According to the World Wildlife Fund, the Heart of Borneo affords the only possibility for forest preservation in Southeast Asia on a very large scale, and it is one of only two tropical forests in that part of the world capable of supporting viable populations of large mammals such as orangutans, elephants, and rhinoceroses.
The forests of Borneo are among the most biodiverse places on Earth. The island is home to thousands of species of trees and hundreds of species of birds and mammals, many of which, such as the orangutan, are endemic to the island. Moreover, in the 10-year period between 1994 and 2004, 361 new species were discovered in the Bornean rainforests.
Deforestation Trends
As of 2000, Indonesia was the third-largest emitter of greenhouse gases in the world, and nearly 90 percent of its emissions came from land-use changes such as deforestation or forest degradation. Indeed, Indonesia accounts for more than 33 percent of global greenhouse gas emissions due to land use change and forestry. Malaysia was the ninth-largest emitter in the world, with roughly 85 percent of its emissions (9 percent of the world total) arising from deforestation. In 1985, Borneo was roughly 75 percent forested; today forest cover is less than 50 percent. Between 2000 and 2005, Borneo experienced an average deforestation rate of nearly 4 percent per year.
During the 1980s and 1990s, the forests of Borneo were devastated by extensive logging; roughly 80 percent of the Kalimantan lowland forests were awarded to timber concessions. In the 1980s, Malaysian logging operations outpaced even those of Indonesia. In recent years, production of oil palm, which thrives in the high-heat, high-humidity environment of Borneo, has skyrocketed. Between 1984 and 2004, the amount of land under cultivation for oil palm in Malaysian Borneo increased from 184,744 to 1,673,721 hectares. Expansion of oil palm cultivation in Kalimantan has occurred even faster, from less than 15,000 hectares in 1984 to nearly a million in 2004.
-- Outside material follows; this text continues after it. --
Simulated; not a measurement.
{"material": "amorphous Si₆₄Mg₃₆ oxynitride with 12% N", "family": "silicate, aluminate and oxynitride glasses", "design": {"Al": 0, "Mg": 36, "Sr": 0, "La": 0, "Y": 0, "Sc": 0, "Ta": 0, "Ti": 0, "nitrogen": 12}, "nominal_atomic_percent": {"Si": 25.13, "Mg": 14.13, "O": 53.45, "N": 7.29}, "method": "A learned potential (a NEP fitted to r²SCAN) cooled 16 melts of about 400 atoms from 4020 K at 7 K/ps in LAMMPS. Anions were kept from pairing in the melts, and any percentage of N in the name is of the anions. The densities and neighbours are the potential's, at 300 K, over the 16 that stayed amorphous. The mean coordination counts the anions around a cation, which lie within 2.7 Å of Mg and 2.1 Å of Si, or 0.1 Å more for nitrogen. The neighbours are counted in the same way. The rest are means over small cells, which the potential quenched faster. r²SCAN in the DFT code relaxed the atoms without spin, in a cell whose volume the potential had set, and HSE06 was run on the result. A gap lies between a cell's highest filled and lowest empty levels at Γ, so tail and defect states count. The formation energy is from the elements' crystals and O₂ and N₂ molecules, with no correction. The quench is many orders of magnitude faster than any real melt's, and the glass has no hydrogen or pores, so a deposited film may be denser or lighter. This composition may crystallise, unmix or lose nitrogen when it is really melted.", "check_against_measurements": {"summary": "This method's density was compared with 56 measurements on bulk silicate, aluminate and oxynitride glasses, of which 23 were new after the potential's last refit. It was 4% low on average and 11% low at worst, in the only glass with Ta, and a change between two glasses was off by 3.7% (root mean square). Only one glass had Ti, and every one with nitrogen also had Mg, Sr, Sc, Y or La. The number density is the same quantity over the known mean mass, so it has the same errors. No deposited film was compared, and nor was any gap, formation energy or coordination number.", "properties": {"density": {"bar": "met", "least_change_taken_as_resolved": "8%"}, "number density": {"bar": "met", "least_change_taken_as_resolved": "8%"}}}, "density_g_per_cm3": {"mean": 2.595, "standard_error": 0.007}, "atoms_per_nm3": {"mean": 77.872, "standard_error": 0.204}, "mean_coordination": {"mean": 4.275, "standard_error": 0.008}, "formation_energy_ev_per_atom": {"mean": -2.65, "standard_error": 0.006}, "r2scan_gap_ev": {"mean": 3.649, "standard_error": 0.163}, "hse06_gap_ev": {"mean": 4.597, "standard_error": 0.166}, "each_glass_density_g_per_cm3": [2.558, 2.609, 2.606, 2.582, 2.601, 2.625, 2.584, 2.598, 2.594, 2.618, 2.578, 2.552, 2.577, 2.594, 2.664, 2.573], "neighbours": {"Mg": {"O": {"number": 4.297, "distance_angstrom": 2.095}, "N": {"number": 0.457, "distance_angstrom": 2.206}}, "Si": {"O": {"number": 3.307, "distance_angstrom": 1.638}, "N": {"number": 0.699, "distance_angstrom": 1.716}}}, "small_cells": {"asked": 6, "relaxed": 6, "with_hse06": 6, "whose_relaxation_ended_early": 0, "with_crystalline_order": 0}, "run_times": ["a learned potential's quench at 7 K/ps in LAMMPS, 4 melts to a run, 4 runs (398 to 402 atoms): 3,398 to 5,217 s each on 4 vCPUs (AMD EPYC).", "a learned potential's quench of 6 small cells in LAMMPS (79 atoms): 239 s on 4 vCPUs (AMD EPYC).", "r²SCAN relaxation, 6 runs (79 to 82 atoms): 17 to 56 s each on 16 vCPUs (AMD EPYC, Intel Xeon).", "r²SCAN single point, 6 runs (79 to 82 atoms): 6 to 11 s each on 16 vCPUs (Intel Xeon).", "HSE06 single point, 6 runs (79 to 82 atoms): 19 to 32 s each on 16 vCPUs (Intel Xeon)."]}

The forests of Borneo are also being destroyed by frequent uncontrolled fires set annually to clear land in agricultural areas and degraded forests. The Bornean forest fires of 1997 and 1998 were among the largest ever, burning nearly 10 million hectares of forested and nonforested land and releasing between 0.8 and 2.5 billion tons of carbon into the air. The transboundary haze caused by these fires also has been a source of political tension in the region.
Although Malaysia scored better than Indonesia in terms of country risk, both countries continue to have significant governance and market regulatory issues that need to be addressed before forest conservation can succeed.